** Exercise objective **
Locate each line of the material that contains "geometries", then return it.
....................
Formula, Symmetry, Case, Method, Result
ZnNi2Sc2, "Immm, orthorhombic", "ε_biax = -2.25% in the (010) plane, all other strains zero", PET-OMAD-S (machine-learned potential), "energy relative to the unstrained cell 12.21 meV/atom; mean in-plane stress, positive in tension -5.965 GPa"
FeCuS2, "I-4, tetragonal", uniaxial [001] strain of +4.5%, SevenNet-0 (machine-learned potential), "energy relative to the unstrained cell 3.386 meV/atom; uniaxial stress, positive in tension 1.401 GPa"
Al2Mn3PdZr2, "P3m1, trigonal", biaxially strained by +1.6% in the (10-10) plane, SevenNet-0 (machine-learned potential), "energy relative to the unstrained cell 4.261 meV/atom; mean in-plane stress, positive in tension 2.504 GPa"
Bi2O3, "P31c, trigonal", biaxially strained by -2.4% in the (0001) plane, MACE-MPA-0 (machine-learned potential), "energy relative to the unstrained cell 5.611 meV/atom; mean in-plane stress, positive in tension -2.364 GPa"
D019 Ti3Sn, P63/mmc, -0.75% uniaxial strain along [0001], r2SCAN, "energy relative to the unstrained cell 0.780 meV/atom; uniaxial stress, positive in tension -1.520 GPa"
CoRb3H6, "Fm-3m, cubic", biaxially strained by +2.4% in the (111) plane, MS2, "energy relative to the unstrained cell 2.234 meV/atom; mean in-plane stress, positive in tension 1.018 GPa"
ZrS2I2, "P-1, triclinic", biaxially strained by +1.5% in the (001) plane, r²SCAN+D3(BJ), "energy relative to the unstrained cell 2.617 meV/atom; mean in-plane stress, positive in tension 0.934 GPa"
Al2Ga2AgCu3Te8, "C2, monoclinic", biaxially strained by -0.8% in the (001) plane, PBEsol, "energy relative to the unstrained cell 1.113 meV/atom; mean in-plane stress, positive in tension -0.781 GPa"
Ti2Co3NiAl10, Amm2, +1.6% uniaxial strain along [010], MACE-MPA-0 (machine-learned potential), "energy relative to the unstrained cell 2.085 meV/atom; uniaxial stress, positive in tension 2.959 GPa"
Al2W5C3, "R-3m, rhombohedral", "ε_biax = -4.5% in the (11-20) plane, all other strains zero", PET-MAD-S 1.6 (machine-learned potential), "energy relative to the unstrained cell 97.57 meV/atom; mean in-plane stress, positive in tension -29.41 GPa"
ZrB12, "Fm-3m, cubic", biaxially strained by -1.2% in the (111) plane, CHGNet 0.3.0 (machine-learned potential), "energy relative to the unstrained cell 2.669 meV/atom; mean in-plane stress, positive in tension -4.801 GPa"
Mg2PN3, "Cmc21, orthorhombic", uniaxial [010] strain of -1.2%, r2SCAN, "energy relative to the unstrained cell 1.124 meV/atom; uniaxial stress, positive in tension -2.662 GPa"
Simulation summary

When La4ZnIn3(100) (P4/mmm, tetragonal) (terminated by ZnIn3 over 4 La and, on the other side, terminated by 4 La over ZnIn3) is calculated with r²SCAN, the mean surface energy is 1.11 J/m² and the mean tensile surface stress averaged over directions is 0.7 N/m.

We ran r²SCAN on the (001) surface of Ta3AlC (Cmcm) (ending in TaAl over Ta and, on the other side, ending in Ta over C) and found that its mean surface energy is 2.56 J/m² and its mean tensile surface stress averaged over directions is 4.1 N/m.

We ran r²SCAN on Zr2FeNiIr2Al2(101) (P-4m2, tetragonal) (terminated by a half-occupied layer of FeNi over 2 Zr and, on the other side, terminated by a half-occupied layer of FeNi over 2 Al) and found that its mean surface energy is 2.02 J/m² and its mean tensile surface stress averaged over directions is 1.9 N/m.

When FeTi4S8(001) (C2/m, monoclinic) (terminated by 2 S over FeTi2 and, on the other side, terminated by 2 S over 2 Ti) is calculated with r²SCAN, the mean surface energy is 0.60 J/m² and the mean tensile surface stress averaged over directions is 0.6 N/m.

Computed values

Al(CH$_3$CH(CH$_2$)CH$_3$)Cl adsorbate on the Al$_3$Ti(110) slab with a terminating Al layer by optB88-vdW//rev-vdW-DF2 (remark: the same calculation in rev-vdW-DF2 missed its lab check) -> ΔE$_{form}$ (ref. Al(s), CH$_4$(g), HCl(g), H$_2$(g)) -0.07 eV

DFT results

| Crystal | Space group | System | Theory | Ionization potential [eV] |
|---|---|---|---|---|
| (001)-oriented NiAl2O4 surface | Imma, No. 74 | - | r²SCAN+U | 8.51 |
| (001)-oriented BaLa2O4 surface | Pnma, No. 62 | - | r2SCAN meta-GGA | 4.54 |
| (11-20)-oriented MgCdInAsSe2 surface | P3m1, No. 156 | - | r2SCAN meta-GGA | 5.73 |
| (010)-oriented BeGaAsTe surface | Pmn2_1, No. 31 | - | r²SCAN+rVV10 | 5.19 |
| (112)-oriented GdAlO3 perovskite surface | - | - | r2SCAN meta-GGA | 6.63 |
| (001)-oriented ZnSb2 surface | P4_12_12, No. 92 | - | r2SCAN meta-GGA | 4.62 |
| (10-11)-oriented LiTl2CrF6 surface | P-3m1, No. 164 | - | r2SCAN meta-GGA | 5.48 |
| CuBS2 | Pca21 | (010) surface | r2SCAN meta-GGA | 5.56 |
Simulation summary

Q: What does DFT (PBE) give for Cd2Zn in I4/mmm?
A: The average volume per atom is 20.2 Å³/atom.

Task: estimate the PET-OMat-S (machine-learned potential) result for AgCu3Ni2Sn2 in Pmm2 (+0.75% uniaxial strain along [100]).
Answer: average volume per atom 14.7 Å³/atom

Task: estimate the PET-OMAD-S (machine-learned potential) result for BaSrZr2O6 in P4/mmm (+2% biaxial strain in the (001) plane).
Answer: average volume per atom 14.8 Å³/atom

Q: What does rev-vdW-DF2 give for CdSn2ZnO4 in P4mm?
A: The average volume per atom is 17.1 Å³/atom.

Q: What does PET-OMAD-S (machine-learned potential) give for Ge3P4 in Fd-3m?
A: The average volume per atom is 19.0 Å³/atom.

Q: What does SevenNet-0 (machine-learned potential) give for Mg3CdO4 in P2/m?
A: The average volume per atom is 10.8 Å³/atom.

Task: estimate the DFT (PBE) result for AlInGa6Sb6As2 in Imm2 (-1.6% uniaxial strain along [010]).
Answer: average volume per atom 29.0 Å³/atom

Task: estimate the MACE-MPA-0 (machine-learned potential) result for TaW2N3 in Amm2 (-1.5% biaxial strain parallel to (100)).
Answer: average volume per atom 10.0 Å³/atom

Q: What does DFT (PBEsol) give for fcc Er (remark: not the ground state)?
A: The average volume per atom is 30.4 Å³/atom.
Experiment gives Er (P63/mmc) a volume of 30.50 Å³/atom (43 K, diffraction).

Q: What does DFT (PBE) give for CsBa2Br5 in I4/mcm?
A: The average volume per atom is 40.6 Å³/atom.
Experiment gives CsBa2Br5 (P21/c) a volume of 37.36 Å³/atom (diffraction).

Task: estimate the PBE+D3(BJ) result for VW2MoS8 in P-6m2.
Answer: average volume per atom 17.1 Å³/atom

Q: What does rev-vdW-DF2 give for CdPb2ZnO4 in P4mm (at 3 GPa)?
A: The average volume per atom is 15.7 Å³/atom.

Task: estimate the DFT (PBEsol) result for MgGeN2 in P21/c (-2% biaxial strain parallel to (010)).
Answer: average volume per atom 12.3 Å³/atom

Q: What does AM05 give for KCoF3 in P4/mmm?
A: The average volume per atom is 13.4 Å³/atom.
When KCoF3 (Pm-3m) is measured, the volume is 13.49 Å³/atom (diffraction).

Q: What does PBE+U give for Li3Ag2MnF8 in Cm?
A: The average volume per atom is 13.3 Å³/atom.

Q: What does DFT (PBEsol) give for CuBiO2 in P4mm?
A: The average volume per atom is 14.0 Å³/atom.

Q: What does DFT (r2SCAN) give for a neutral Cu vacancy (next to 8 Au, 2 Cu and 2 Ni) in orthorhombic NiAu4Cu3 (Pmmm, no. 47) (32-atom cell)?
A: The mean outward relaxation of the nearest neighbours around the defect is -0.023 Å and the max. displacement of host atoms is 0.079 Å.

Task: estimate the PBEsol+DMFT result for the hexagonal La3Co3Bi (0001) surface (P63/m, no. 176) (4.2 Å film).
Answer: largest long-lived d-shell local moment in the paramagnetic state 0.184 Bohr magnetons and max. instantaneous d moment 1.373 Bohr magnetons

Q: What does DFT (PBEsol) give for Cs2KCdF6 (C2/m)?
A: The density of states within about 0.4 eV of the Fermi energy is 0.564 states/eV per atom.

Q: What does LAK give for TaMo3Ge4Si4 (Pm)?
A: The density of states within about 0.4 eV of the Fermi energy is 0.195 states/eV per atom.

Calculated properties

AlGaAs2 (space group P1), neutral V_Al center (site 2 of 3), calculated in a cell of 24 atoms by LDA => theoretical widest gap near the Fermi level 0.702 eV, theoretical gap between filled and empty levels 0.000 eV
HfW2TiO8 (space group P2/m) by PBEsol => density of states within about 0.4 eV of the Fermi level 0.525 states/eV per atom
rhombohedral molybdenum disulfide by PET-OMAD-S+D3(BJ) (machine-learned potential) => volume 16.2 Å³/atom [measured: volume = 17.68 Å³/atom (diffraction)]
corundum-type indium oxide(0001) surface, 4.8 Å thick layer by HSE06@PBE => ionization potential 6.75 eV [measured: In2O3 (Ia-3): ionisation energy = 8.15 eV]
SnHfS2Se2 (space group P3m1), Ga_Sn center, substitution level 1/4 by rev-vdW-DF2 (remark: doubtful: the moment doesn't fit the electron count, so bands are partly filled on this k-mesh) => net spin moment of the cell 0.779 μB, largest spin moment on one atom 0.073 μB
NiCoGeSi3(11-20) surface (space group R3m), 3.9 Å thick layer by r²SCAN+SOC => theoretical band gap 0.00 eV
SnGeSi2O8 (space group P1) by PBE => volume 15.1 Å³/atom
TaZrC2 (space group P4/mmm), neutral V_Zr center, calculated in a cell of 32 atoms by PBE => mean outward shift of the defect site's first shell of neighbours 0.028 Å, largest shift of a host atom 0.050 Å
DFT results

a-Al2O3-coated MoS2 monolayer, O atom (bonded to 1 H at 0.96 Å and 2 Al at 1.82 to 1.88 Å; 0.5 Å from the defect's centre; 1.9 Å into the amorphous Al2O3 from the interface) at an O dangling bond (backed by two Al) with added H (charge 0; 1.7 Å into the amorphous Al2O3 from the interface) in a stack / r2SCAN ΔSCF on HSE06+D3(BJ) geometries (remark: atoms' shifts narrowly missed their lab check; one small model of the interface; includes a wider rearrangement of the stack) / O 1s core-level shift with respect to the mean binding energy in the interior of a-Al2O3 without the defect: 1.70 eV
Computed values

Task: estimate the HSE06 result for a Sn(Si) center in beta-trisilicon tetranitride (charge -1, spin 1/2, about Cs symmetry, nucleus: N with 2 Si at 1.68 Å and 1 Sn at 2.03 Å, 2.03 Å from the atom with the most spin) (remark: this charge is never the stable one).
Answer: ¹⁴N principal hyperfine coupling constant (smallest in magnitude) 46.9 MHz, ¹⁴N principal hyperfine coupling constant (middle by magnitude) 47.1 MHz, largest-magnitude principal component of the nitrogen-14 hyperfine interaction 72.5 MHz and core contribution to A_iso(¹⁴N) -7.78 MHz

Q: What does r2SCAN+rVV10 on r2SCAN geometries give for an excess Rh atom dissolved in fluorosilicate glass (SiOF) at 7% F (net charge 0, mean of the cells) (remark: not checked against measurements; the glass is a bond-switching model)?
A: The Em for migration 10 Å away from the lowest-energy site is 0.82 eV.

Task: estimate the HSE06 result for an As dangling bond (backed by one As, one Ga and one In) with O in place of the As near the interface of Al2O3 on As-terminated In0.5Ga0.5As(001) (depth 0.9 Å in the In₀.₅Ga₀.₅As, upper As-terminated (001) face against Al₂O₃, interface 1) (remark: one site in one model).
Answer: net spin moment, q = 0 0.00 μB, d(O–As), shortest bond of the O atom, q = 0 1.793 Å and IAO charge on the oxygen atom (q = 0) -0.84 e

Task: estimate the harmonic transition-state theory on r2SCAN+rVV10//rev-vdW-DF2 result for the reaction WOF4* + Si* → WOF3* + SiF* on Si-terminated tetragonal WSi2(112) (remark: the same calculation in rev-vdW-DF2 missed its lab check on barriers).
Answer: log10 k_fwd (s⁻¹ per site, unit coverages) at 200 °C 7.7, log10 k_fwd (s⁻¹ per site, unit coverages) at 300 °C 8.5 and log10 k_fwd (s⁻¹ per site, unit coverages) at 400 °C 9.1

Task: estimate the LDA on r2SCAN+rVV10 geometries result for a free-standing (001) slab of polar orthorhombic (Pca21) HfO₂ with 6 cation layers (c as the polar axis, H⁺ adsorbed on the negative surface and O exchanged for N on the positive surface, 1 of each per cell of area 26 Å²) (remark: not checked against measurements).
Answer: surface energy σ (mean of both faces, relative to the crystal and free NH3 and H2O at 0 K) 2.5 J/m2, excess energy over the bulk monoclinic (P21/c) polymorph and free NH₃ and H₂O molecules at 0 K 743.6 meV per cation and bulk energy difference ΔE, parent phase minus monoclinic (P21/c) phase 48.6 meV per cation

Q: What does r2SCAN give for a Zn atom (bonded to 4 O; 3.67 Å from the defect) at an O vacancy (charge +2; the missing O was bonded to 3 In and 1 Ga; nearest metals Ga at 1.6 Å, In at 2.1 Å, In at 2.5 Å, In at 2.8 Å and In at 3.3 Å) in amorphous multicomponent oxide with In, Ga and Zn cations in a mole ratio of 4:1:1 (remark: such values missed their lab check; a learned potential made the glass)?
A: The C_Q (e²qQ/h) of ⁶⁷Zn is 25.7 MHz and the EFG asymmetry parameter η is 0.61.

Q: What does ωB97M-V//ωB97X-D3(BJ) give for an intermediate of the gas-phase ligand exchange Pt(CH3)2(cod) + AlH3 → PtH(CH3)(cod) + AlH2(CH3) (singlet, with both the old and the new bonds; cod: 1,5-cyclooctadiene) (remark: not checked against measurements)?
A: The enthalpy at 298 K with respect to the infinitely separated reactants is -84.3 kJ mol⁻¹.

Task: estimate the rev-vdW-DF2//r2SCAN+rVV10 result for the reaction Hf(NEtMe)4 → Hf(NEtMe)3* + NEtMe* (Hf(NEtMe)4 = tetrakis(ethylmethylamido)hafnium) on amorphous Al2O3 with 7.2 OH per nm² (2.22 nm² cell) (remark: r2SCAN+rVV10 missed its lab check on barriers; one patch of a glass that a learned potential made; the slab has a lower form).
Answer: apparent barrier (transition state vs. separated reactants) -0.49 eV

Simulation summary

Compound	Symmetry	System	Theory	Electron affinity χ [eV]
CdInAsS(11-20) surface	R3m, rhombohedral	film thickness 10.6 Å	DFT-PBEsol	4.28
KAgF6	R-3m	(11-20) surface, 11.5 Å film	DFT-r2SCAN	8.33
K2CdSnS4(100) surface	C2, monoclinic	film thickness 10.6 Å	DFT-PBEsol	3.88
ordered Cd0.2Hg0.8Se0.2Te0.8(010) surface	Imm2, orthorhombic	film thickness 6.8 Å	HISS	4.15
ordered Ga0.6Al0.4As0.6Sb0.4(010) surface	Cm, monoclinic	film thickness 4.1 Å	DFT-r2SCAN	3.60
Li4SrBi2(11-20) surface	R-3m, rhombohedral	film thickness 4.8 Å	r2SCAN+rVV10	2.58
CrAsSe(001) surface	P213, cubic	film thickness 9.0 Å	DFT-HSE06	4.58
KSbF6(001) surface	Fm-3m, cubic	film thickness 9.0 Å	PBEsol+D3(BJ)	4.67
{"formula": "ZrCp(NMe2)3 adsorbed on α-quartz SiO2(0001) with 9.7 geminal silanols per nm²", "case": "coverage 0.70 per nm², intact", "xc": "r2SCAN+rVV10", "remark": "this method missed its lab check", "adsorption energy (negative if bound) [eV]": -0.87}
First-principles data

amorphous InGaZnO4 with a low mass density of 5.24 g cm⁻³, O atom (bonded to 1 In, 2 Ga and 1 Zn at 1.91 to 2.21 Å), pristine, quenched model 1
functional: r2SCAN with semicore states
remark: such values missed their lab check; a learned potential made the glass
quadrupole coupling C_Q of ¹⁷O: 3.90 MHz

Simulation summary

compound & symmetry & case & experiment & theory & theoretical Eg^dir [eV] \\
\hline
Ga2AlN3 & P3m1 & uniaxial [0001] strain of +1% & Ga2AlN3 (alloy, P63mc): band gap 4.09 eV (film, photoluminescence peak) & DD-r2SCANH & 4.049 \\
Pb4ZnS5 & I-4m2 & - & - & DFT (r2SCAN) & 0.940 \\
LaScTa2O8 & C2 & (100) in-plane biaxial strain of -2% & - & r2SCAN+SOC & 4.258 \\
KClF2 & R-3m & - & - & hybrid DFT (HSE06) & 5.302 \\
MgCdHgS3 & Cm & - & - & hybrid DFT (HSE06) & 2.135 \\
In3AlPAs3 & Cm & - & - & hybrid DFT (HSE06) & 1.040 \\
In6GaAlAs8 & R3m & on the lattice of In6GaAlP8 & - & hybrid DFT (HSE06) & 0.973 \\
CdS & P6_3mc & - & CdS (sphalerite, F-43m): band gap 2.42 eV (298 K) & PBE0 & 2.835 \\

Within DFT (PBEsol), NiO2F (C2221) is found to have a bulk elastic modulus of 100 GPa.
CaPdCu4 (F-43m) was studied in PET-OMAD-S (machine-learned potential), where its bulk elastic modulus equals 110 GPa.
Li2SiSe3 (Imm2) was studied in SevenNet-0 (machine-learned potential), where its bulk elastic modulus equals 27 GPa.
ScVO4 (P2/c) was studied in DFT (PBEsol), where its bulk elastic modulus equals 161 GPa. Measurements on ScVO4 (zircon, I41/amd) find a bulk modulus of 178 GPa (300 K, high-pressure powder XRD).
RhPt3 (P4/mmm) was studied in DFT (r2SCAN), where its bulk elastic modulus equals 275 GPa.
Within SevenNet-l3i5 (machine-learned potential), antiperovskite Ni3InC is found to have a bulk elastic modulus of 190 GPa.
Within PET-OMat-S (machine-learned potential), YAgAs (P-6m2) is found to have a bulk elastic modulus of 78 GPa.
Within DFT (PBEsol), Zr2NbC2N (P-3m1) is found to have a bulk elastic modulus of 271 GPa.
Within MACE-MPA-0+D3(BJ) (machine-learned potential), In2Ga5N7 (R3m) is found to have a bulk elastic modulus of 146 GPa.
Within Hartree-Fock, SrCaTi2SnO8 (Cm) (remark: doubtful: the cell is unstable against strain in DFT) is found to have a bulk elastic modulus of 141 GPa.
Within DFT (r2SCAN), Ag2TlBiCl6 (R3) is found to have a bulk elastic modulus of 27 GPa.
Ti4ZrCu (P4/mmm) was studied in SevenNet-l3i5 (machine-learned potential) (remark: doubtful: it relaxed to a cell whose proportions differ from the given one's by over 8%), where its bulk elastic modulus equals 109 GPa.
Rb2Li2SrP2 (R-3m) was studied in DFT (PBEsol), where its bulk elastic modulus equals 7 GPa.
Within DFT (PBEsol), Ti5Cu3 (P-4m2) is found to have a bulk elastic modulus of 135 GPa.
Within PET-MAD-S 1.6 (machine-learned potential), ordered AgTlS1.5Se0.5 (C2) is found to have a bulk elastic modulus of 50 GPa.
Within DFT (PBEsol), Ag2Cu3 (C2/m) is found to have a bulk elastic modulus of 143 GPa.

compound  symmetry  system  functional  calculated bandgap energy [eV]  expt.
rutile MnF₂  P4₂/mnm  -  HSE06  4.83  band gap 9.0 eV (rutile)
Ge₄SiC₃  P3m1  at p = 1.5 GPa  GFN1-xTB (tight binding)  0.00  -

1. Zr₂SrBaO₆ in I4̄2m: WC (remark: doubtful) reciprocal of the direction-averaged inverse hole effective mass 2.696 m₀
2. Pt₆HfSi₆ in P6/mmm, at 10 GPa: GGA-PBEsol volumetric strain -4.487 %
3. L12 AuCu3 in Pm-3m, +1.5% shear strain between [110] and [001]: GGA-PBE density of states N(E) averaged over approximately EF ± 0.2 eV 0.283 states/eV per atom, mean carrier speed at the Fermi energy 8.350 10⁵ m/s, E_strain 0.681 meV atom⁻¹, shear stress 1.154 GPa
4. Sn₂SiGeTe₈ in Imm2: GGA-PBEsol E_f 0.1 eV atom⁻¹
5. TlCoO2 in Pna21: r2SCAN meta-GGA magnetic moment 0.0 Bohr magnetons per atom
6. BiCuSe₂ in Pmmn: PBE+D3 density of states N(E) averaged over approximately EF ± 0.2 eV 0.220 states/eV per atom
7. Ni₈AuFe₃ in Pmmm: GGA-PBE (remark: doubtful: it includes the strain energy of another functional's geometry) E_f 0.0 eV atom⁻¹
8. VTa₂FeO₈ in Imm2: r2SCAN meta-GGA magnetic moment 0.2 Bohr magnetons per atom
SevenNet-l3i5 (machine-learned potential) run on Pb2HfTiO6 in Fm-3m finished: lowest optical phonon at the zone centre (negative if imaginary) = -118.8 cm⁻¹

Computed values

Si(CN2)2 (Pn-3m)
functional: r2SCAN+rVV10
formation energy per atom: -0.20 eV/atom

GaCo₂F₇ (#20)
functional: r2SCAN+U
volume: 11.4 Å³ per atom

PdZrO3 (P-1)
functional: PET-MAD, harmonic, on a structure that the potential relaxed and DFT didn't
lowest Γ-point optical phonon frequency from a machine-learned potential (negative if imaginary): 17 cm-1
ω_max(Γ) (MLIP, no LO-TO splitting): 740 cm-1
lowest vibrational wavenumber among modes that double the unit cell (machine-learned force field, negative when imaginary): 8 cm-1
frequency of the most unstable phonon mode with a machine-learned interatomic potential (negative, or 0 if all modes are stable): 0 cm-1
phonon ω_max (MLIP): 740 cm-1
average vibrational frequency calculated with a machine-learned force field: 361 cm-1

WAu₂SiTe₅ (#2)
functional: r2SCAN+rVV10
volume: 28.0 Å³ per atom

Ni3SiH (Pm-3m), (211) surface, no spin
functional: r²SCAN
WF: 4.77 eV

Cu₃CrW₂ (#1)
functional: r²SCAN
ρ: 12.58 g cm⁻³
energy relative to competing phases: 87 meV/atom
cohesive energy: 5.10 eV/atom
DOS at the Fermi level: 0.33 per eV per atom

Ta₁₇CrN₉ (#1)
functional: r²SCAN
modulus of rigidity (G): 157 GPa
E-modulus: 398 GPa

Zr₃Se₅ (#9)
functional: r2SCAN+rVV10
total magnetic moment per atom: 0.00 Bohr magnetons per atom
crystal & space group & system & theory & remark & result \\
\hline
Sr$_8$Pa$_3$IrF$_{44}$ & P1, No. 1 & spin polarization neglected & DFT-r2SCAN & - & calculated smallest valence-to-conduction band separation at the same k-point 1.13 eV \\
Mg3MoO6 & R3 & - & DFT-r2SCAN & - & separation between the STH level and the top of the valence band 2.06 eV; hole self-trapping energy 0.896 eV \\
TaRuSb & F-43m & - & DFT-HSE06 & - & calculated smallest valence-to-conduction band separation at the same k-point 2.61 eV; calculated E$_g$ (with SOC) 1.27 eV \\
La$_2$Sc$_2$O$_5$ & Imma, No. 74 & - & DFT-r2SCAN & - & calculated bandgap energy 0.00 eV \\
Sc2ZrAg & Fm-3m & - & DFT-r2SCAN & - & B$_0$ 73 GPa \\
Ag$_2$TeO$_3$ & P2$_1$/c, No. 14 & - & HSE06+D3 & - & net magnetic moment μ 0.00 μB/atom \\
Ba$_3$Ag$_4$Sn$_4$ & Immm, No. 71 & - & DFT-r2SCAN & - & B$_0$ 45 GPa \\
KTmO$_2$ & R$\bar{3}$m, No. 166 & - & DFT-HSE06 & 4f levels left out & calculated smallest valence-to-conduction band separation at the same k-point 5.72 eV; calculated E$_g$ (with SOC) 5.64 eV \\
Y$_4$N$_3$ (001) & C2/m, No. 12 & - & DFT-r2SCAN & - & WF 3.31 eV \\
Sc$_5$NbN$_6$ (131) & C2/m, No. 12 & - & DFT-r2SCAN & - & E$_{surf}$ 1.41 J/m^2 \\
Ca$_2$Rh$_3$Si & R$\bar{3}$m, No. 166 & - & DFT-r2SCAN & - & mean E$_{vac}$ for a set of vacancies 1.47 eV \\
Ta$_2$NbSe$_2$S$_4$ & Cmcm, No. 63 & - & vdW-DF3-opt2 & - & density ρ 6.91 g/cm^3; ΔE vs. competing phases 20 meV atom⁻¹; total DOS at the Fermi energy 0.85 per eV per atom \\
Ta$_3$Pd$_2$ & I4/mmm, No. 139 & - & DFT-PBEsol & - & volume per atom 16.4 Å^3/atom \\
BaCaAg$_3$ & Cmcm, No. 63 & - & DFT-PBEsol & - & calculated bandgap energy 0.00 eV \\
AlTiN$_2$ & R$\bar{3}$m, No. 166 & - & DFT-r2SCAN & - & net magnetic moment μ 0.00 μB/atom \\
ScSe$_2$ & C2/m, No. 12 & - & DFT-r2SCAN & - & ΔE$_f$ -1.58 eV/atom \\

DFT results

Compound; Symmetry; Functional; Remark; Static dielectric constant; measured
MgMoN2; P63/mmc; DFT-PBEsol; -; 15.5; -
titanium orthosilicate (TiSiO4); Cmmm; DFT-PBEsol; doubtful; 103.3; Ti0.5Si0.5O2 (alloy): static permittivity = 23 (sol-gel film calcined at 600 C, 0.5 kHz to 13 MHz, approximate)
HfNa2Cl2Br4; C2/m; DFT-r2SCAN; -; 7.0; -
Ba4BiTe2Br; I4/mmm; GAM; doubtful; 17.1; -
....................
** Your response **
a-Al2O3-coated MoS2 monolayer, O atom (bonded to 1 H at 0.96 Å and 2 Al at 1.82 to 1.88 Å; 0.5 Å from the defect's centre; 1.9 Å into the amorphous Al2O3 from the interface) at an O dangling bond (backed by two Al) with added H (charge 0; 1.7 Å into the amorphous Al2O3 from the interface) in a stack / r2SCAN ΔSCF on HSE06+D3(BJ) geometries (remark: atoms' shifts narrowly missed their lab check; one small model of the interface; includes a wider rearrangement of the stack) / O 1s core-level shift with respect to the mean binding energy in the interior of a-Al2O3 without the defect: 1.70 eV
Q: What does r2SCAN+rVV10 on r2SCAN geometries give for an excess Rh atom dissolved in fluorosilicate glass (SiOF) at 7% F (net charge 0, mean of the cells) (remark: not checked against measurements; the glass is a bond-switching model)?
Task: estimate the LDA on r2SCAN+rVV10 geometries result for a free-standing (001) slab of polar orthorhombic (Pca21) HfO₂ with 6 cation layers (c as the polar axis, H⁺ adsorbed on the negative surface and O exchanged for N on the positive surface, 1 of each per cell of area 26 Å²) (remark: not checked against measurements).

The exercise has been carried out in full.